Simulating a simple equation

I am new fairly new to Matlab - a light user for a few years and know only the basics.
I am trying to use it to simulate a trend in two parameters with a third and to then plot the result.
All i want to do, at least to start with, is to simulate the trend in Co and Cr with E according to:
c=0.057;% a constant
E0=0;
E=-0.5:0.05:0.5;
Co=linspace(0,1,0.01); %dependent variable
Cr=linspace (0,1,0.01); %second dependent variable
E=E0+(c*log(Co/Cr));
plot(E,Co,'b*-')
i think lines 3&4 are equivalent ways of specifying a range of numbers.
This fails with an error related to the vectors being of unequal length. f, by "plotting vectors" the software means E and Co then i don't understand why these would need to be "the same length" (indeed this error remains if i confine them to the same numerical range anyway).
My questions are:
(i) am i going about this supposedly simple task in the right way and (ii) what specifically am i doing wrong
any help hugely appreciated

1 Comment

Hi Jason
1.

----------

• _Problems to solve_
1. According to the text about simulating a simple equation, how long has the writer been a light user of Matlab?
2. List every variable that is given a value with an equals sign in the code of the text about simulating a simple equation.

----------

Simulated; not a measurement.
{"formula": "Os4Al13", "space_group": "C2/m", "property": "Mössbauer parameters", "of": {"nucleus": "189Os"}, "method": {"name": "r²SCAN", "program": "dft", "known_error": "In our tests its isomer shifts missed 5 measured ones by 0.18 mm/s on average, of a range of 5.3."}, "notes": ["The parameters are for atoms at rest. They are calculated with harder PAW data than usual. Velocities are for the γ ray of 36.2 keV. The coupling is eQVzz, for the ground level's tabulated quadrupole moment Q of +860 mb (Stone, IAEA, INDC(NDS)-0833, 2021). A site's number counts its element's sites in the structure's order.", "The isomer shift is against a source of ¹⁸⁹Ir, from the density at the nucleus by a straight line that is fitted to the measured shifts of 5 sites. So few sites, none of them in an alloy, make the known error itself unsure, and three of them are complex ions, which we calculated in salts of our own choice. We haven't compared this nucleus's calculated couplings with measured ones.", "Spin–orbit coupling is left out, which can move the gradients at and beside Os. In our tests it moved some heavy elements' by next to nothing, and Bi's in Bi₂Se₃ by over half.", "Where the asymmetry is near 1, the signs and Vzz's axis say little."], "values": {"sites": {"Os1": {"isomer_shift_mm_per_s": -0.13}, "Os2": {"isomer_shift_mm_per_s": -0.04}}, "mean_isomer_shift_mm_per_s": -0.09}, "structure": {"cell": {"a": 17.587, "b": 4.21, "c": 7.801, "beta": 115.99}, "sites": [["Os", "4i", 0.2054, 0, 0.7079], ["Os", "4i", 0.4906, 0, 0.1947], ["Al", "2a", 0, 0, 0], ["Al", "4i", 0.0869, 0, 0.7957], ["Al", "4i", 0.0885, 0, 0.3655], ["Al", "4i", 0.241, 0, 0.3831], ["Al", "4i", 0.2948, 0, 0.0829], ["Al", "4i", 0.3701, 0, 0.8414], ["Al", "4i", 0.4145, 0, 0.4321]], "relaxed_in": "r²SCAN", "starting_structure": "a calculated one from the Materials Project"}, "ground_state": {"method": "r²SCAN", "program": "dft", "energy_above_hull_meV_per_atom": 0, "magnetic_order": "none"}, "notes_on_the_results": {"notes": ["By Löwdin's projections, Os1's d orbitals hold 7.40 electrons, and dxy + dx²−y² − (dxz + dyz)/2 − dz² is +0.03, with z along the axis of Vzz; Os2's d orbitals hold 7.40 electrons, and dxy + dx²−y² − (dxz + dyz)/2 − dz² is +0.05, with z along the axis of Vzz. These counts move charge from anions to cations, so they compare only between sites with like neighbours, and to about 0.03 electron. A positive imbalance makes Vzz more positive, but uneven p orbitals, which aren't counted, often outweigh it."]}, "run_times": {"this_property": ["r²SCAN single point with electric field gradients, 2 runs (17 atoms, 800 eV cutoff): 39 s (384 k-points) and 58 s (768 k-points) on 16 vCPUs (AMD EPYC).", "r²SCAN single point (17 atoms, 384 k-points): 13 s on 16 vCPUs (AMD EPYC).", "Together these used 29 vCPU-minutes."]}}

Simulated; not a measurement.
{"formula": "Ba5Ge2Te2", "space_group": "Cmce", "property": "band gap", "method": {"name": "HSE06, without phonons or spin–orbit coupling, but for the values that name the coupling", "program": "dft", "known_error": "In our tests on 27 semiconductors to which it gave under 1 eV, HSE06 missed the measured gap by 0.2 eV on average."}, "notes": ["HSE06's band edges were sought on its k-mesh, at points where the ground state's bands lie at or near their edges, and where its own levels pointed to a narrower gap. So a place that symmetry doesn't fix is usually taken from those bands, and is only rough.", "The change that spin–orbit coupling makes to the gap is from HSE06 made self-consistent with it.", "Coordinates of k are in the reciprocal axes of the conventional cell."], "structure": {"cell": {"a": 17.398, "b": 8.875, "c": 8.884}, "sites": [["Ba", "4a", 0, 0, 0], ["Ba", "16g", 0.1322, 0.1714, 0.3307], ["Ge", "8f", 0, 0.1088, 0.6081], ["Te", "8d", 0.2042, 0, 0]], "relaxed_in": "r²SCAN+rVV10", "starting_structure": "a guess, made by putting other elements into another crystal's structure, and relaxing or resizing it with learned potentials"}, "values": {"band_gap_eV": 0.79, "gap_type": "indirect, but nearly direct", "valence_top_at": "zone-boundary point k = (0.5, 0.5, 0.5)", "conduction_bottom_at": "near k = (0, 0.54, 0.42)", "least_direct_gap_eV": 0.81, "least_direct_gap_at": "near k = (0, 0.52, 0.44)", "band_gap_with_spin_orbit_eV": 0.79, "least_direct_gap_with_spin_orbit_eV": 0.82}, "ground_state": {"method": "r²SCAN+rVV10", "program": "dft", "energy_above_hull_meV_per_atom": 0, "band_gap_eV": 0.53, "band_gap_with_spin_orbit_eV": 0.53, "magnetic_order": "none"}, "notes_on_the_results": {"notes": ["At their nearest, the two edges' k-points lie 0.19 Å⁻¹ apart."]}, "run_times": {"this_property": ["HSE06 single point with band energies (18 atoms, 3×3×3 k-mesh, bands at 8 k-points): 49 s on 32 vCPUs (Intel Xeon).", "HSE06 single point with band energies (18 atoms, 6 k-points, bands at 3 k-points): 33 s on 16 vCPUs (Intel Xeon).", "HSE06+SOC single point with band energies (18 atoms, 6 k-points, bands at 3 k-points): 2.8 min on 32 vCPUs (Intel Xeon).", "Together these used 2.1 vCPU-hours."]}}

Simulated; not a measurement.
{"formula": "CaScHfIr2", "space_group": "I-4m2", "property": "electric field gradients and quadrupole couplings", "method": {"name": "r²SCAN", "program": "our DFT code", "known_error": "In our tests on 74 crystals, 83 quadrupole couplings of various elements lay typically 10% from the measured ones, and within 25% four times in five, though small ones can be far off."}, "notes": ["The gradients are for atoms at rest. Vzz is the tensor's principal value of largest size. A coupling is the size of eQVzz/h, for the isotope's tabulated quadrupole moment Q (Stone, IAEA, INDC(NDS)-0833, 2021). The gradients are calculated with harder PAW data than usual, which can change the gradients at elements other than Ir by about a tenth.", "Spin–orbit coupling is left out, which can move the gradients at and beside Hf and Ir. In our tests it moved some heavy elements' by next to nothing, and Bi's in Bi₂Se₃ by over half.", "The gradient at Ir is less sure than the known error says. In our repeats of gradients over 0.3 × 10²¹ V/m² that passed our other checks, our DFT code's and VASP's sizes differed by over a quarter at 17 of 48 sites of Ni and 12 of 44 of Ir, against 4% of all others."], "caution": "Some of these results are doubtful; see the notes after them.", "values": {"sites": {"Ca": {"Vzz_1e21_V_per_m2": 1.1, "asymmetry": 0.0, "isotope": "43Ca", "quadrupole_coupling_size_MHz": 1.08, "highest_NQR_line_MHz": 0.232}, "Sc": {"Vzz_1e21_V_per_m2": 2.41, "asymmetry": 0.0, "isotope": "45Sc", "quadrupole_coupling_size_MHz": 12.8, "highest_NQR_line_MHz": 2.75}, "Hf": {"Vzz_1e21_V_per_m2": 11.4, "asymmetry": 0.0, "isotope": "177Hf", "quadrupole_coupling_size_MHz": 929, "highest_NQR_line_MHz": 199}}}, "structure": {"cell": {"a": 4.374, "c": 11.342}, "sites": [["Ca", "2a", 0, 0, 0], ["Sc", "2c", 0, 0.5, 0.25], ["Hf", "2d", 0, 0.5, 0.75], ["Ir", "4e", 0, 0, 0.3865]], "relaxed_in": "r²SCAN", "starting_structure": "a calculated one from the Alexandria database"}, "ground_state": {"method": "r²SCAN", "program": "our DFT code", "energy_above_hull_meV_per_atom": 58, "magnetic_order": "none"}, "notes_on_the_results": {"notes": ["By Löwdin's projections, Ir's d orbitals hold 8.15 electrons, and dxy + dx²−y² − (dxz + dyz)/2 − dz² is +0.11, with z along the axis of Vzz. These counts move charge from anions to cations, so they compare only between sites with like neighbours, and to about 0.03 electron. A positive imbalance makes Vzz more positive, but uneven p orbitals, which aren't counted, often outweigh it.", "At Ca, Sc and Hf, a coarser mesh of k-points may change the gradient by up to a quarter, or by 0.04 × 10²¹ V/m² where it is small."]}, "run_times": {"this_property": ["Our DFT code, r²SCAN single point with electric field gradients (5 atoms, 4,000 k-points, 800 eV cutoff): 51 s on 16 vCPUs (AMD EPYC).", "Our DFT code, r²SCAN single point with electric field gradients (5 atoms, 1,728 k-points, 800 eV cutoff): 81 s on 4 vCPUs (AMD EPYC).", "Our DFT code, r²SCAN single point (5 atoms, 864 k-points): 22 s on 4 vCPUs (AMD EPYC).", "Together these used 20 vCPU-minutes."]}}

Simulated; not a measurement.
{"formula": "Hf3TaN", "space_group": "Pm-3m", "property": "surface energy and work function", "of": {"face": "(1 1 1)", "termination": "half a plane of N, with Hf3Ta at 1.28 Å beneath it as cut"}, "method": {"name": "r²SCAN on a slab", "program": "dft", "known_error": "In our r²SCAN tests, work functions were 0.2 eV too low on average and up to 0.7 (37 faces of 16 crystals), and five elements' mean surface energies within 21% of measurement; compounds' are untested."}, "notes": ["The surface stress is rough: in our test on one face of a metal, it went from 0.8 to 1.9 N/m with the mesh and the thickness.", "The cut leaves half of one plane on each side, and a face that ends in a whole plane can have very different values.", "The cut breaks 17.6 Hf–Hf (3.14 Å), 17.6 Hf–Ta (3.14 Å) and 8.8 Hf–N (2.22 Å) bonds per nm², for the two new faces together.", "The slab is bare and stoichiometric. A learned potential (PET-OMat) chose its cut and starting positions, from which r²SCAN relaxed it. A reconstruction may have been missed, and no other thickness was tried.", "The values leave out spin–orbit coupling."], "values": {"surface_energy_J_per_m2": 2.5, "work_function_eV": 4.49, "tensile_surface_stress_averaged_over_directions_N_per_m": 0.6, "outer_atoms_move_out_from_slab_middle_A": {"N": -0.42}}, "structure": {"cell": {"a": 4.44}, "sites": [["Hf", "3c", 0, 0.5, 0.5], ["Ta", "1a", 0, 0, 0], ["N", "1b", 0.5, 0.5, 0.5]], "relaxed_in": "r²SCAN", "starting_structure": "a calculated one from the Alexandria database", "slab": {"atoms": 60, "thickness_A": 15.4, "surface_cell": {"a": 6.28, "b": 10.88, "gamma": 90.0}}}, "ground_state": {"method": "r²SCAN", "program": "dft", "energy_above_hull_meV_per_atom": 82, "magnetic_order": "none"}, "notes_on_the_results": {"notes": ["Another cut of this face gives 2.52 J/m², as the mean of its two sides."]}, "run_times": {"this_property": ["The learned potential PET-OMat, first guess at the structure, which DFT may not use (5 atoms): 12 s on 4 vCPUs (AMD EPYC).", "The learned potential PET-OMat, screening and relaxations of candidate slabs, 3 runs (at most 112 atoms): from 28 s (1 face) to 2.9 min (7 faces) on 16 vCPUs, summing to 4.3 min.", "r²SCAN relaxation in a fixed cell (20 atoms, 81 k-points, cell with vacuum, 5 steps): 3.6 min on 4 vCPUs (Intel Xeon Platinum 8259CL).", "r²SCAN relaxation in a fixed cell, 4 runs (cell with vacuum): from 32 s (30 atoms, 36 k-points, 5 steps) to 88 s (60 atoms, 24 k-points, 5 steps) on 16 vCPUs (AMD EPYC), summing to 4.0 min.", "r²SCAN single point, 4 runs: from 16 s (5 atoms, 2,535 k-points) to 1.9 min (20 atoms, 169 k-points, cell with vacuum) on 4 vCPUs, summing to 4.3 min.", "r²SCAN single point, 5 runs: from 35 s (30 atoms, 81 k-points, cell with vacuum) to 1.7 min (60 atoms, 45 k-points, cell with vacuum) on 16 vCPUs (AMD EPYC), summing to 4.5 min.", "Together these used 4.0 vCPU-hours.", "These runs were for 5 cuts of its faces together."]}}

----------

• _Solutions to the tasks_
1. A few years.

2. c, E0, E, Co and Cr